B. Mirant’s Alternative Justifications Must Also Be Rejected

Mirant contends in its application that a two-year "delay" in beginning construction of the proposed generation facilities from the time its application was filed "could" result in increased costs and hinder the addition of generation capacity in the PJM region. Application at 4. The justifications provided by Mirant are as obvious as they are fatuous. If these reasons were accepted as a surrogate for "good cause," the two-year requirement would effectively be rendered inoperative. Indeed, a one-year review process could always be said to "potentially" lower costs, based upon elementary economic principles, such as inflation. Similarly, it could also always be asserted that an abbreviated procedure could add capacity at a quicker rate than adhering to a complete procedure.

Furthermore, Mirant does not provide any evidence that the costs would in fact increase, or that the Commission has made a determination that streamlining siting procedures to add capacity to the PJM area is warranted. Mirant has not committed to sell power for consumption by consumers in Maryland. It is clear that the Commission’s primary duty is to protect the public’s interest in the State of Maryland.

A preliminary review of Mirant’s application indicates that the potential impacts of its proposal warrant close scrutiny. Perhaps the most significant harm of the proposed project may be its massive appropriation of water from the Potomac, a river that is already severely taxed and subject to regulation by the State to protect water supplies in the Washington Metropolitan Area during periods of low flow. COMAR 26.17.07. Mirant’s planned appropriation is compounded by the fact that several more power plants are in the development stages for siting nearby, and they may also draw upon the Potomac’s waters.

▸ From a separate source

Simulation summary

With rVV10, we obtain for Cd2N2Se3S3 (P1) a ΔE_f of 0.15 eV per atom.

On June 18, 2001, Duke Energy Frederick, LLC ("Duke") applied for a Certificate to construct a 640 MW generation facility, on a site just upstream from the Dickerson Generating Station. PSC Case No. 8891. Other projects involving Dynegy, Sempra, Trachtabel and Standish are being actively pursued by project developers from those companies for siting along the Potomac. Five of the six proposed Potomac projects of which Sugarloaf is aware would be sited in Maryland. It is likely that some or all of these will be the subject of Certificate applications during the pendency of the Mirant proceeding. All of the proposals can be expected to involve a commonality of issues with those raised by Mirant’s application in this proceeding - issues most appropriately addressed together, or at least at the same time. These issues include the cumulative impact the proposed power plants could have upon not only the Potomac, but also upon the Chesapeake Bay, by withdrawing massive quantities of water from the Potomac. Accordingly, it would be inappropriate for the Commission to grant a waiver of the two-year requirement to Mirant and prematurely cut-off its own ability to fully consider all of the issues in the public interest.

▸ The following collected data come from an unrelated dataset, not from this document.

When Cd₃S₂Te₂Zn (R3m) is calculated with BEEF-vdW, the heat of formation is -0.56 eV per atom.
When S₅SeZr₃ (Cm) is calculated with r²SCAN+D3(BJ), the lowest optical phonon frequency at Γ (imaginary shown as negative) is 61.48 cm^-1.
We ran PET-OMAD-S (machine-learned potential) on Sc2In3YN6 (C2/m) and found that its volume is 12.4 A^3/atom.
When AuClS₂ (C222₁) is calculated with r²SCAN+D4, the volume is 24.6 A^3/atom.
When Al₂As₃Ga (P31m) is calculated with TPSS, the CBM effective mass is 0.11 m₀.
When BrClLi₂ (P4̄m2) (at 1 GPa) is calculated with DFT (r2SCAN), the calculated minimum direct band gap is 5.969 eV.
When ZrTeS4 (P2/m) is calculated with DD-RSH-CAM, the calculated band-gap energy is 1.50 eV.
When MoTa₅ (Cmmm) is calculated with hybrid DFT (HSE06) (remark: without LO-TO splitting), the highest-frequency Γ mode without LO–TO splitting is 207 cm^-1.
We ran DFT (r2SCAN) on Ag₂BePbTe₄ (I4̄2m) (remark: without LO-TO splitting) and found that its highest-frequency Γ mode without LO–TO splitting is 458 cm^-1.
We ran optB86b-vdW on AlAs₂B₂P (Imm2) (-1% uniaxial strain along [010]) and found that its calculated band-gap energy is 0.64 eV.
When Co₂FePb (Fm3̄m) (on the lattice of FeCo2Ge) is calculated with r²SCAN+rVV10, the net magnetization is 1.47 μB per atom.
We ran AM05 on Bi₂Ca₂SSr₂ (I4/mmm) (-3% uniaxial strain along [001]) and found that its calculated minimum direct band gap is 0.544 eV.
When Au₂Ga₂GeO₆ (C2/m) (at 9 GPa) is calculated with DFT (PBEsol) (remark: without LO-TO splitting), the highest-frequency Γ mode without LO–TO splitting is 722 cm^-1.
When HgMgS₂ (R3̄m) (at 2 GPa) is calculated with DD-RSH-CAM, the calculated minimum direct band gap is 3.299 eV.
When Al₂NP (P3m1) is calculated with DFT (PBEsol), the bulk modulus B is 117 GPa.
When MoPtAl2 (P4/mmm) (-3% biaxial strain in the (001) plane) is calculated with rev-vdW-DF2, the volume is 14.5 A^3/atom.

It is clear that Mirant’s proposed facilities will also have an impact on the air quality in the region and will increase the emission of regulated pollutants into the ambient air. These air quality issues are also compounded by the prospect of several more electric generation facilities in the development stages. As such, Mirant’s proposed facilities as well as those proposed by Duke and the others that are in the development stages will have a cumulative impact on air quality in Maryland, and should be carefully examined. In addition, the proposed facilities will involve the construction of additional smoke stacks that would be seen from the agricultural reserve surrounding the site, Sugarloaf Mountain and the Chesapeake and Ohio Canal National Historic Park; would increase noise levels emanating from the existing facilities; and would impose additional adverse impacts upon the surrounding area and its residents during and after construction of the proposed facilities. The Commission should proceed cautiously.

WHEREFORE, Sugarloaf respectfully submits that Mirant’s request for a waiver of the statutory two-year requirement should be denied.

Respectfully submitted,

_______________________________________

James R. Choukas-Bradley

Attorney for the Sugarloaf Citizens Association, Inc.